The Question: Zen and Violence

The Question: Zen and Violence
The Question Zen and Violence review
  • North American Publisher / ISBN: DC - 978-1-4012-1579-8
  • Volume No.: 1
  • Release date: 2007
  • UPC: 9781401215798
  • Contains adult content?: no
  • Does this pass the Bechdel test?: no
  • Positive minority portrayal?: no

As created by Steve Ditko in the 1960s, the Question was very much out of step with the times, yet that early incarnation of provocative Libertarian TV news presenter Vic Sage would be very recognisable today. However, he wasn’t just an opinionated mouth, he took action and fought crime as the Question. Zen and Violence introduces Liberal writer Dennis O’Neil’s 1980s update. It’s a long and strange journey over six volumes, of which this is the weakest, but it’s still very readable.

The weakness is partly down to O’Neil not necessarily sure he’d have a long run to explore his ideas, so he sticks relatively closely to the crime thriller template. The Question’s unique selling point is a mask he wears hiding his features and so giving the impression of a man without a face, and Denys Cowan’s art shows how creepy the effect is. However, equally important is his uncompromising day job fighting corruption in Hub City over the airwaves. That’s just updating Ditko’s version, but even at this early stage O’Neil adds to the picture, introducing the idea of Sage having philosophical discussions with the provider of his equipment, and explicitly showing the effects of violence on an urban vigilante. Bruises and injuries sustained during Sage’s masked activities are shown when he returns to being a civilian.
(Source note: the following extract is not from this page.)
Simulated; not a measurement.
{"formula": "BaAsF", "space_group": "C2/m", "property": "relaxed structure and formation energy", "method": {"name": "r²SCAN+rVV10", "program": "dft"}, "notes": ["A learned potential took the relaxation's first steps, and DFT finished it. No distortion of lower symmetry was looked for, except any that an order of spins or orbitals brings, so the crystal may be unstable against one.", "The hull is built from a list of measured and predicted phases of these elements, in the same method. Most of those were relaxed by a learned potential and then loosely by DFT, which in a few left the potential's cell as it was.", "The states at the Fermi level are averaged over about 0.1 eV.", "The formation energy is relative to bcc Ba, grey As and F₂ molecules."], "values": {"formation_energy_eV_per_atom": -2.509, "energy_above_hull_meV_per_atom": 118, "cohesive_energy_eV_per_atom": 4.57, "band_gap_eV": 0.0, "states_at_fermi_level_per_eV_per_atom": 0.11, "unenhanced_sommerfeld_coefficient_mJ_per_K2_per_mol_of_atoms": 0.26, "density_g_per_cm3": 5.28, "volume_Å3_per_atom": 24.26, "magnetic_order": "none", "dimensions_of_bonding": 3, "is_polar": false, "nearest_neighbours_Å": {"As–As": 2.47, "Ba–F": 2.61}, "neighbours": {"Ba": "4 F (1 at 2.61, 1 at 2.74 and 2 at 2.76 Å) and 3 As (1 at 3.38 and 2 at 3.39 Å) [3 more As at 3.67 to 3.76 Å]", "As": "3 As (1 at 2.47 and 2 at 2.71 Å) and 3 Ba (1 at 3.38 and 2 at 3.39 Å)", "F": "4 Ba (1 at 2.61, 1 at 2.74 and 2 at 2.76 Å)"}, "lowest_mixture_of_other_formulas": [{"formula": "BaAs2", "space_group": "Pc", "share_of_atoms": 0.5, "formation_energy_eV_per_atom": -0.992, "structure_is_from": "the Materials Project"}, {"formula": "BaF2", "space_group": "Fm-3m", "share_of_atoms": 0.5, "formation_energy_eV_per_atom": -4.222, "structure_is_from": "the Materials Project"}], "energy_above_that_mixture_meV_per_atom": 98}, "structure": {"cell": {"a": 7.677, "b": 4.525, "c": 8.737, "beta": 106.43}, "sites": [["Ba", "4i", 0.0987, 0, 0.2883], ["As", "4i", 0.3507, 0, 0.0273], ["F", "4i", 0.2, 0, 0.5995]], "relaxed_in": "r²SCAN+rVV10", "before_relaxation": {"source": "a calculated one from the Alexandria database", "space_group": "C2/m", "cell": {"a": 7.94, "b": 4.499, "c": 8.906, "beta": 106.32}, "sites": [["Ba", "4i", 0.0992, 0, 0.2873], ["As", "4i", 0.348, 0, 0.0261], ["F", "4i", 0.1969, 0, 0.5997]]}}, "notes_on_the_results": {"notes": ["Through its 3 As and 4 F, Ba shares edges with 9 Ba.", "The crystal lies 118 meV per atom above another structure of this formula, one from Alexandria in space group Cmcm. That structure has a formation energy of −2.627 eV per atom and 23.4 Å³ per atom, and is listed with 6 atoms in its primitive cell. On its own mesh of k-points, that structure's gap is zero in r²SCAN+rVV10.", "No moments survive from a start with parallel spins.", "Its electrons could fill whole bands, but these overlap the next by at least 1.03 eV."], "on_the_method": {"known_error": "On compounds with a large volume per atom in our tests, it missed measured formation enthalpies by 0.06 eV per atom and volumes by 1.7% on average. Its competing phases and elements may have used any of our builds. Put on one zero, their energies agreed within 0.13 meV per atom in nine of ten, but about one magnetic run in fifty ended in another state."}}, "run_times": {"relaxation_and_ground_state": ["The learned potential PET-MAD, first guess at the structure, which DFT may not use (6 atoms): 16 s on 4 vCPUs (AMD EPYC).", "r²SCAN+rVV10 single point, 2 runs (6 atoms): 7 s (64 k-points, spin-polarised) and 10 s (240 k-points, light settings) on 4 vCPUs (AMD EPYC).", "r²SCAN+rVV10 single point (6 atoms, 240 k-points, spin-polarised, light settings): 5 s on 16 vCPUs (AMD EPYC).", "r²SCAN+rVV10 relaxation, 2 runs (6 atoms): 18 s (288 k-points, 11 steps) and 23 s (605 k-points, 10 steps) on 16 vCPUs (AMD EPYC).", "r²SCAN+rVV10 single point with band energies (6 atoms, 324 k-points, bands at 458 k-points): 14 s on 16 vCPUs (AMD EPYC).", "Together these used 18 vCPU-minutes."]}}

Once he’s introduced the confident and capable Sage/Question O’Neil ends the first chapter with what’s still a good surprise despite having been mentioned early. As a whole the series is a journey, and the first chapter ending is really the beginning. That’s the sort of Zen advice occasionally supplied, and O’Neil also ships in a couple of long forgotten characters from his 1970s Kung-Fu Fighter series, adding a less commonplace reading of what the Question could become. There’s definite transition regarding that, a period of questioning who the Question is if you will, and that journey occupies the entire book.

At this early stage in his career Cowan was an artist with phenomenal promise still searching for a style. Exceptional pages mix with the ordinary, but panel to panel continuity isn’t always as clear as it ought to be, and a couple of times what are meant to be climactic points are plain poorly composed. However, when Cowan hits form the pages are a treat.

Because O’Neil attempted to root The Question in the 1980s he was styled to be modern rather than timeless, which means some aspects have inevitably dated, the fashions and hairstyles obviously, but also the way O’Neil attempts to make his thugs distinctive instead of generic. However, one of them eventually stands out, corrupt police officer Izzy O’Toole, who’ll take his own journey.

Unusually, time passes in The Question. The events of the first five chapters occur over a year, and time will continue to pass. As abruptly and luridly as it ends, the final chapter is more representative of what’s to come. It’s a complicated psychological drama about identity and father issues with some social relevance thrown in. Find more of the like in Poisoned Ground, or find both plus most of the following three volumes in hardcover as The Question Omnibus.